**Work to be completed:** According to the text excerpt about a battleship, a coin and a painting, in what year was the battleship Kaiserin commissioned?

**Text excerpt:**
______

SMS Kaiserin (nom) by Parsecboy. Kaiserin was the third vessel of the Kaiser class of battleships of the German Imperial Navy. Laid down in 1910, she was launched in 1911 and commissioned in 1913. Equipped with ten 30.5-centimeter (12.0 in) guns and with a top speed of 22.1 knots (40.9 km/h; 25.4 mph), the ship saw action throughout World War I. After the war, German crews scuttled her along with most of the German ships interned at Scapa Flow to prevent their seizure by the British.
Oregon Trail Memorial half dollar (nom) by Wehwalt. The Oregon Trail Memorial half dollar was struck intermittently by the US Bureau of the Mint between 1926 and 1939. Designed by Laura Gardin Fraser and James Earle Fraser, it commemorates those who traveled the Oregon Trail in the mid-19th century after a campaign by Ezra Meeker. Owing to public outcry over high prices, the government stopped minting the coins after only about 260,000 were produced.
Look Mickey (nom) by TonyTheTiger. Look Mickey is a Roy Lichtenstein oil-on-canvas painting considered a bridge between his abstract expressionism and pop art works. The 1961 painting, which shows Donald Duck and Mickey Mouse fishing, is the first example of Lichtenstein's employment of Ben-Day dots, speech balloons and comic imagery. Used in the artist's first solo exhibition, Look Mickey has been read as satirising pop culture's mass production of visual imagery.

______

**Dataset content:**
Approximate values: calculated results with some random noise added.

Density functional theory with approximate dielectric-dependent hybrid with spin–orbit coupling puts the Ev(β-Al0.75Ga1.25O3) - Ev(β-Al1.25In0.25Ga0.5O3) for a β-(Al0.375Ga0.625)2O3/β-Al1.25In0.25Ga0.5O3 heterostructure (substrate: β-Ga2O3(001)) (remark: this method failed a lab check: barrier for holes) at 0.11 eV.
Density functional theory with approximate HSE06 with spin–orbit coupling puts the Ev(Ge) - Ev(AlAs0.8125P0.1875) for a Ge/AlAsP (P fraction 0.1875) heterostructure (substrate: GaAs(110)) at about 1.39 eV.
The predicted Ev(InP) - Ev(In0.1875Al0.8125As) for an InP/InAlAs (In fraction 0.1875) heterostructure (substrate: InP(110)), using approximate HSE06 with spin–orbit coupling, is -0.3 eV.
If you need the Ev(In0.875Al0.125As) - Ev(In0.9375Ga0.0625P) for an InAlAs (In fraction 0.875)/InGaP (In fraction 0.9375) heterostructure (substrate: In0.9375Ga0.0625P(001)), approximate HSE06 with spin–orbit coupling gives 0.59 eV.
Surrogate-model predictions

When the BiTi8O7(010) [Cmmm]/MoP(10-11) [P-6m2] interface is calculated with ML-r2SCAN+rVV10, the separation work is 2.7 J/m2.
We ran ML-r2SCAN+rVV10 on the Hf2Te(001) [C2/m]/TaRu(101) [P4/mmm] interface and found that its separation work is 2.3 J/m2.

Estimated by a model fitted to DFT

Compound	Space group	System	Theory	Binding energy for Mo_Ga(0) + N_i(-1) → Mo_Ga–N_i(-1) [eV]
wurtzite GaN	P63mc	Mo occupying one Ga site directly beside the N_i defect	ML-predicted HSE06	1.51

None of the values below was calculated or measured; each is a machine-learned estimate of what the named method would yield. Some random noise has been added.

Using ML-estimated HSE06, we find that the E_bind (energy cost of separating the pair) for neutral defects for the N–Ag complex (N_{As}–Ag_{i}) in zincblende BAs is 2.63 eV.
Q: What is the ML-estimated HSE06 defect-defect binding energy for the nearest-neighbour pair of the Cl_S substitutional defect and a single O atom replacing S in single-layer WS2 (remark: all defects neutral)? A: 0.8 eV.
The ML-estimated HSE06 functional places the pairing energy for neutral pair from neutral constituents (positive means attraction) for Mg on Zn's site next to interstitial B in InGaZnO4 (P2/m, an ordered alloy) at 1.0 eV.
The ML-estimated HSE06 full dissociation energy (cost of separating the cluster into a vacancy and individual dopants, all neutral) for a dopant-vacancy complex of composition Al2Se2V in diamond cubic elemental silicon (Fd3̄m) is 7.5 eV.
Our ML-estimated HSE06 estimate of the binding energy (positive if they attract) (between neutral defects) for a defect pair of an interstitial zirconium atom and an interstitial nitrogen atom in gallium(III) arsenide (GaAs) is 3.1 eV.
Applied to P on Sb's site next to interstitial Cr in zinc-blende GaSb (F-43m), ML-estimated HSE06 gives the pairing energy (neutral pair from neutral constituents, positive if bound) as 0.1 eV.
System: a defect pair in single-layer WS2 with F on the S sublattice next to one Al atom adsorbed on the sheet; functional: ML-estimated HSE06; pair stabilization energy (energy saved by combining two neutral defects into a neutral complex): about 0.95 eV.
For an interface holding 8.2 atoms/nm² of C between Pt(001) and SiO2(101) (α-cristobalite type) (remark: this method failed a lab check: a work of adhesion's change between two substrates), the ML-estimated r²SCAN+rVV10 relaxed separation energy per unit area is 0.5 J/m^2.
Modelling the scandium-nitrogen pair ($\mathrm{Sc_{i}}$–$\mathrm{N_{i}}$) in hafnium zirconium oxide (HfZrO$_{4}$) (Pc, alloy with ordered site occupancy) with ML-estimated HSE06, one finds that the E$_{b}$ (> 0 is attractive) for neutral pair from neutral constituents is 4.2 eV.
[ML-estimated HSE06] The complex binding energy (neutral pair from neutral constituents, positive = bound) for a defect pair of C at an interstitial site and vanadium at an interstitial site in cubic Sc2O3 (#206) is about 4.2 eV.
For reference, the ML-estimated HSE06 binding energy (positive if they attract) (between neutral defects) for a defect pair of a F substitutional on O and a Cl substitutional on O in rutile germanium(IV) oxide is about 0.1 eV.
The ML-estimated HSE06 functional places the binding energy of the complex (energy cost of separating the pair) for neutral defects for a pair made of substitutional S and substitutional vanadium in diamond-cubic germanium at 1.5 eV.
If ML-estimated HSE06 is used for the As3V cluster in diamond cubic Si (Fd-3m, #227) with an extra Cr atom between lattice sites attached, the resulting interstitial detachment energy (cost of moving the added interstitial far from the cluster, all species neutral) is 2.1 eV.

Calculated results with some random noise added

* Mo in Im-3m, Mg_Mo + V_Mo complex, bcc: approximate r2SCAN hopping barrier for long-range diffusion (in all three dimensions) 1.3 eV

______

**Finished task:** Kaiserin was commissioned in 1913.